Late afternoon we showered and headed off for tea at a place Devika and her friend Sharmistha had carrot cake in the past. I was a skeptic about carrot cake in Goa, but sure enough, it was almost as good as my own homemade. We started to walk the 3 kilometers to the Goa Fort but got distracted by a lovely little department store hidden back off the street. We must have spent almost an hour looking over all their treasures. I may go back today and buy some nice little cloth baskets and a table runner.

Today’s agenda is to actually walk to the Fort, enjoy another lazy afternoon and then go to the Friday night market in a neighboring town. It is suppose to be more like a festival. We shall see. I may have to “dress up” and wear a skirt or local sundress from one of the vendors.

Thursday, January 20, 2011

Candolim, Goa, India, January 20, 2011

We arrived in the Miami Beach of India yesterday afternoon. It is a series of beaches in the state of Goa that have small tourist areas attached, much like the drive from Miami to Ft. Lauderdale, only much more rustic. We are staying in a lovely rooming house very near the beach. It is quiet and peaceful here. Our view is of a lovely garden with a huge jackfruit tree. It is much different than the bustle of Delhi and Mumbai. And, it has relatively clean streets. It reminds me very much of the south coast towns and the north beach town of Malindi in Kenya.

Goa has two big rivers complete with barges, casinos and boating; much like my own area on the Mississippi. It is famous for growing cashews, mining iron and magnesium, salt fields and some spices. The tourist trade is huge here with a lot of diversity in the travelers.

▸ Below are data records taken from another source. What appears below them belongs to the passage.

Relaxed structures: CuPtF6

In CuPtF6, every Cu atom was replaced by Fe or Cd. Each began in the structure of CuPtF6, and the atoms and the lattice relaxed within its symmetry.

CuPtF6 (R-3), spin-polarized, relaxed in r2SCAN+rVV10:
{"group": "R-3", "cell": {"a": 4.859, "c": 13.752}, "sites": [["Cu", "3a", 0, 0, 0], ["F", "18f", 0.0042, 0.3443, 0.2494], ["Pt", "3b", 0, 0, 0.5]]}

FePtF6 (R-3), spin-polarized, relaxed in PBEsol (doubtful: two programs disagree under PBEsol):
{"group": "R-3", "cell": {"a": 5.115, "c": 13.76}, "sites": [["F", "18f", 0.0051, 0.3758, 0.7493], ["Fe", "3a", 0, 0, 0], ["Pt", "3b", 0, 0, 0.5]]}

FePtF6 (R-3), spin-polarized, relaxed in r2SCAN+rVV10:
{"group": "R-3", "cell": {"a": 4.934, "c": 13.929}, "sites": [["F", "18f", 0.0068, 0.654, 0.7488], ["Fe", "3a", 0, 0, 0], ["Pt", "3b", 0, 0, 0.5]]}

CdPtF6 (R-3), relaxed in r2SCAN+rVV10:
{"group": "R-3", "cell": {"a": 5.017, "c": 14.633}, "sites": [["Cd", "3a", 0, 0, 0], ["F", "18f", 0.0105, 0.3657, 0.0885], ["Pt", "3b", 0, 0, 0.5]]}

FePtF6 (R-3), held on the lattice of CuPtF6, spin-polarized, relaxed in r2SCAN (doubtful: two programs disagree under PBEsol):
{"group": "R-3", "cell": {"a": 4.943, "c": 13.752}, "sites": [["F", "18f", 0.0072, 0.3514, 0.749], ["Fe", "3a", 0, 0, 0], ["Pt", "3b", 0, 0, 0.5]]}

FePtF6 (R-3), held on the lattice of CuPtF6, spin-polarized, relaxed in PBEsol (doubtful: two programs disagree under PBEsol):
{"group": "R-3", "cell": {"a": 4.98, "c": 13.713}, "sites": [["F", "18f", 0.005, 0.3577, 0.7494], ["Fe", "3a", 0, 0, 0], ["Pt", "3b", 0, 0, 0.5]]}

FePtF6 (R-3), held on the lattice of CuPtF6, spin-polarized, relaxed in r2SCAN+rVV10:
{"group": "R-3", "cell": {"a": 4.859, "c": 13.752}, "sites": [["F", "18f", 0.001, 0.6751, 0.0823], ["Fe", "3a", 0, 0, 0], ["Pt", "3b", 0, 0, 0.5]]}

This morning we toured old Goa. It was the center of the Portuguese reign in this part of India. Interestingly, Goa did not join India until the Portuguese gave up control in 1961. India became independent from the UK in 1947. The area is predominately Catholic (and Hindu, of course) and boasts many cathedrals that were built with much vigor and flourish to entice the locals to become Christians. It was amazing to see the golden altars and ornate work in the ones we visited today.

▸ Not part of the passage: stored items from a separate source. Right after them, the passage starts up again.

Ti 4.035 7.068 5.585
Si 3.981 9.752 5.554
Si 8.733 9.822 5.581
Ti 6.38 11.222 5.556
Ti 11.125 11.174 5.637
Si 4.072 12.586 5.551
Si 8.809 12.604 5.626
Ti 13.525 15.281 5.649
Si 1.63 5.632 5.651
Si 11.149 5.631 5.655
Ti 8.794 7.017 5.655
Si 1.699 8.433 5.65
Si 11.17 8.449 5.687
Si 11.083 13.867 5.657
Si 1.525 1.584 7.561
Si 3.922 5.625 7.637
Si 6.365 9.758 7.593
Ti 4.072 11.141 7.635
Ti 4.018 2.927 7.688
Ti 6.358 7.047 7.684
Si 8.496 8.493 7.674
Si 6.487 4.305 7.85
Si 11.322 4.256 7.824
Si 8.81 5.512 7.83
Ti 1.671 6.988 7.777
Ti 11.127 7.062 7.825
Si 4.111 8.39 7.827
Si 11.348 9.787 7.789
Ti 8.676 11.144 7.79
Si 11.084 12.533 7.817
Si 6.473 12.587 7.846
Si 8.731 13.932 7.778
Ti 11.107 15.271 7.805
Si 1.636 4.281 7.887
Si 13.366 13.857 7.851
C 2.985 1.453 8.733
Si 7.996 6.916 9.538
Si 9.693 9.301 9.46
Si 3.199 9.765 9.518
Si 5.873 10.947 9.716
Si 5.645 8.06 9.828
Ti 4.925 5.397 9.901
Ti 3.812 12.795 9.857
Ti 6.046 2.841 10.048
Si 9.437 11.856 10.032
Ti 12.438 12.507 10.036
Si 3.201 2.936 10.066
Ti 10.413 5.037 10.05
Si 1.79 5.746 10.11
Si 12.077 7.428 10.158
Si 11.195 15.071 10.287
N 6.237 9.479 10.786
N 1.649 2.431 10.949
N 3.162 4.721 10.935
N 4.451 2.201 11.149
N 4.89 7.105 11.111
N 12.35 9.003 11.059
N 10.867 11.749 11.106
N 5.219 12.018 11.094
N 11.852 4.126 11.169
N 9.007 4.221 11.233
N 6.114 4.484 11.179
N 10.752 6.71 11.195
N 7.792 6.911 11.234
N 1.883 7.24 11.159
N 9.41 9.279 11.189
N 3.474 9.675 11.225
N 8.173 11.916 11.244
N 12.451 14.13 11.223
N 9.761 14.357 11.192
Ti 7.878 8.593 12.322
Ti 6.605 11.197 12.33
Ti 3.65 11.379 12.349
Ti 3.057 1.339 12.364
Ti 7.485 3.649 12.443
Ti 9.164 5.969 12.386
Ti 6.256 6.145 12.376
Ti 3.317 6.439 12.362
Ti 10.724 8.341 12.415
Ti 4.915 8.782 12.378
Ti 2.019 8.974 12.382
Ti 12.25 10.743 12.422
Ti 8.173 13.585 12.357
Ti 12.762 15.73 12.447
Ti 4.603 3.83 12.473
Ti 1.771 4.024 12.496
Ti 12.034 5.718 12.472
Ti 9.486 10.943 12.468
Ti 10.991 13.368 12.501
N 1.53 0.65 13.627
N 5.994 2.859 13.644
N 3.114 3.045 13.645
N 4.723 5.484 13.633
N 1.841 5.681 13.649
N 9.224 7.643 13.621
N 6.343 7.855 13.586
N 3.434 8.053 13.626
N 7.942 10.225 13.612
N 5.074 10.434 13.587
N 6.698 12.841 13.612
N 10.528 5.025 13.656
N 7.642 5.261 13.664
N 12.132 7.423 13.654
N 10.835 10.007 13.693
N 2.203 10.638 13.664
N 12.421 12.394 13.667
N 9.553 12.638 13.691
N 11.201 15.036 13.699
Ti 7.713 6.913 14.844
Ti 8.067 11.898 14.841
Ti 5.178 12.093 14.826
Ti 4.485 2.155 14.867
Ti 1.628 2.347 14.889
Ti 9.021 4.301 14.9
Ti 6.111 4.523 14.927
Ti 3.243 4.74 14.911
Ti 10.632 6.699 14.9
Ti 4.847 7.102 14.854
Ti 1.958 7.301 14.925
Ti 12.222 9.08 14.909
Ti 9.335 9.308 14.877
Ti 6.455 9.502 14.867
Ti 3.575 9.715 14.869
Ti 12.582 14.061 14.928
Ti 9.691 14.316 14.92
Ti 14.201 16.459 14.921
Ti 10.958 11.685 14.966
N 2.995 1.4 16.1
N 7.51 3.579 16.144
N 12.009 5.737 16.135
N 9.125 5.972 16.134
N 6.212 6.182 16.133
N 10.723 8.382 16.146
N 7.826 8.574 16.104
N 4.959 8.765 16.089
N 6.576 11.168 16.07
N 3.708 11.369 16.138
N 8.185 13.592 16.107
N 4.6 3.806 16.151
N 1.736 4.016 16.159
N 3.336 6.387 16.169
N 2.071 8.991 16.165
N 12.329 10.747 16.197
N 9.426 10.982 16.171
N 11.06 13.374 16.178
N 12.713 15.737 16.171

My Catholic upbringing springs to life at times like these. I had an overwhelming urge to genuflect and be more somber than the hoard of Indian and international tourists would allow. One of the strangest things to see was a life size statue of the crucified Christ replete with smeared blood and the Indian tourists posing for pictures in front of it, next to it and basically all over it. I stood back mesmerized by the activity and all the time a song of the church playing in my head. I am not sure I know the name of it, but the chorus is “If ever I loved thee, my Jesus it is now.” It was impossible to see such a life-like statue, even with the photo fever around it, and not to be humbled by His death for me.

One of the churches had a small art gallery of that pictured the life of St. Francis Xavier in huge paintings and one archway that was painted with the most beautiful representation of the trinity I have seen. St. Francis Xavier was kind of foreshadowing of Mother Theresa. He ministered to the poor and the lepers of Goa. Of all the original structures built by the Portuguese from the time Vasco De Gama landed here in 1492, only the churches and one other large house are still standing.

Our agenda for the next few days is to spend some good beach time, relax and eat well. I must also comb the beaches in the early morning before the tourists descend to grab up some shells from the Indian Ocean for granddaughter, Guthrie, and a family friend, Nana Loree. I suppose sooner or later I will also be enticed into buying T-shirts. We will see. I hope to arrive back in Mumbai for my trip home, rested and tan.